This kind of prayer—where young people deprive themselves of the earthly, and are so enmeshed in Bickle’s end-times theology that they can think of nothing else—is the weapon in spiritual warfare against Satan. “The enemy,” added Antoine, “has crept in unaware in our schools and universities, even in the world at large. We have not stood up. Even taking prayer out of schools, taking the Ten Commandments. He wants to remove everything that is godly. But God has called us to rise up and say it has to stop… they’ve already ruled ‘In God We Trust’ off of money. The enemy is doing all these things to bombard us. But we’ve got to do like this, we’ve got to stand back up.”
Joshua Tombley, a 19-year-old wearing jeans and a T-shirt and sporting just a few sprouts of facial hair, cheerfully discussed the end-times scenario as a marriage, linking it to Judaism. (All day, Jews were exhorted to discover Jesus.) “The church is the bride of Christ, and Jesus is the bridegroom,” said Tombley, who was passing out business cards advertising a House of Prayer, unaffiliated with Engle, in Newport News, Virginia. “In Jewish culture, you had to spend a year or more in your father’s house before you could actually get married… So God will send back Jesus to get his bride as in Jewish custom, as Jews, as Hebrews did for thousands of years, that custom was the tradition that God is working in now.”
“My theology is the Lord says ‘be ye ready when I come,’” added Antoine. “We have to be prepared, we should always be ready.”

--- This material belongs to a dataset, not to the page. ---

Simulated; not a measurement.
{"formula": "Ca2CuZn6", "space_group": "P-3m1", "property": "Bader charges", "method": {"name": "r²SCAN, with Bader's analysis of the density", "program": "our DFT code", "known_error": "In our tests on over 100 crystals, our DFT code's and VASP's mean charges of an element differed by 0.01 e in the median, and by about 0.3 e at most, in perchlorates, where our DFT code's match a calculation with all the electrons."}, "notes": ["A Bader charge is not an oxidation state: in a salt it's usually smaller, and in an alloy it also counts how the atoms share the space.", "Our own script averages the atoms' charges, and gives any maximum of the density on a bond between two like atoms of a non-metal or metalloid to those atoms.", "Electrons between the atoms, as in an electride, count as an atom's unless the density has a maximum there."], "structure": {"cell": {"a": 5.614, "c": 5.891}, "sites": [["Ca", "2d", "1/3", "2/3", 0.1395], ["Cu", "1a", 0, 0, 0], ["Zn", "6i", 0.1724, 0.8276, 0.6664]], "relaxed_in": "r²SCAN", "starting_structure": "a calculated one from the Alexandria database"}, "values": {"mean_charges_e": {"Ca": 1.35, "Cu": -0.63, "Zn": -0.34}, "mean_basin_volumes_Å3": {"Ca": 13.9, "Cu": 19.3, "Zn": 18.9}}, "ground_state": {"method": "r²SCAN", "program": "our DFT code", "energy_above_hull_meV_per_atom": 66, "magnetic_order": "none"}, "run_times": {"this_property": ["Our DFT code, r²SCAN single point with Bader charges (9 atoms, 675 k-points): 28 s on 4 vCPUs (Intel Xeon)."]}}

Engle unabashedly credits prayer for George W. Bush’s presidency and his subsequent appointment of Supreme Court Justices who upheld the ban on so-called “partial-birth abortion.” “The praying church deals with the demonic realm, so that God raises up one and brings down the other,” Engle said in a recent video on The Call’s Web site, explaining how prayer proved victorious over satanic forces in the spiritual warfare of an election, adding, “I directly attribute [Bush’s election] to the prayers of the saints.”
Young people at his House of Prayer, said Engle, had been praying about judges for three years when Sandra Day O’Connor retired and William Rehnquist died. As if to prove to his acolytes that their prayer and fasting is not in vain, Engle maintains that their prayers and prophecies shaped the Supreme Court. “One of the young ladies had a dream,” Engle asserted, “that a man named John Roberts would be the next Chief Justice of the Supreme Court.” He beams with pride. “Don’t you think those kids were baptized with confidence? Their prayers, I believe, were literally moving a king to appoint a justice who has now led a court that has banned partial-birth abortion. Don’t tell me prayer doesn’t shape a nation.”
In one of several laudatory e-mails about Palin, Engle recently began to label Obama as Satan more explicitly. “The ideological beast of Obama’s worldview has been drawn out of its lair and now stands naked and exposed by Palin’s compassion and conviction. The beast,” he continued, “is hunting our children, our nation’s destiny, and us. The rage of the media against Palin simply further exposes the moral bankruptcy, bigotry, and lack of compassion of liberalism.”
Engle insists that he, an ardent foe of abortion, and not Obama, is MLK’s ideological heir. He likened the media to segregationists, calling them “Obama’s court prophets… Selma’s new sheriffs of the South beating the new heirs of the civil rights movement—the millions of unborn children attacked in the womb.” But despite his militant exhortation to go to war with fellow Americans, his followers see a divine hand. “I think,” said Tombley, “he’s chosen by God to do what he’s doing right now.”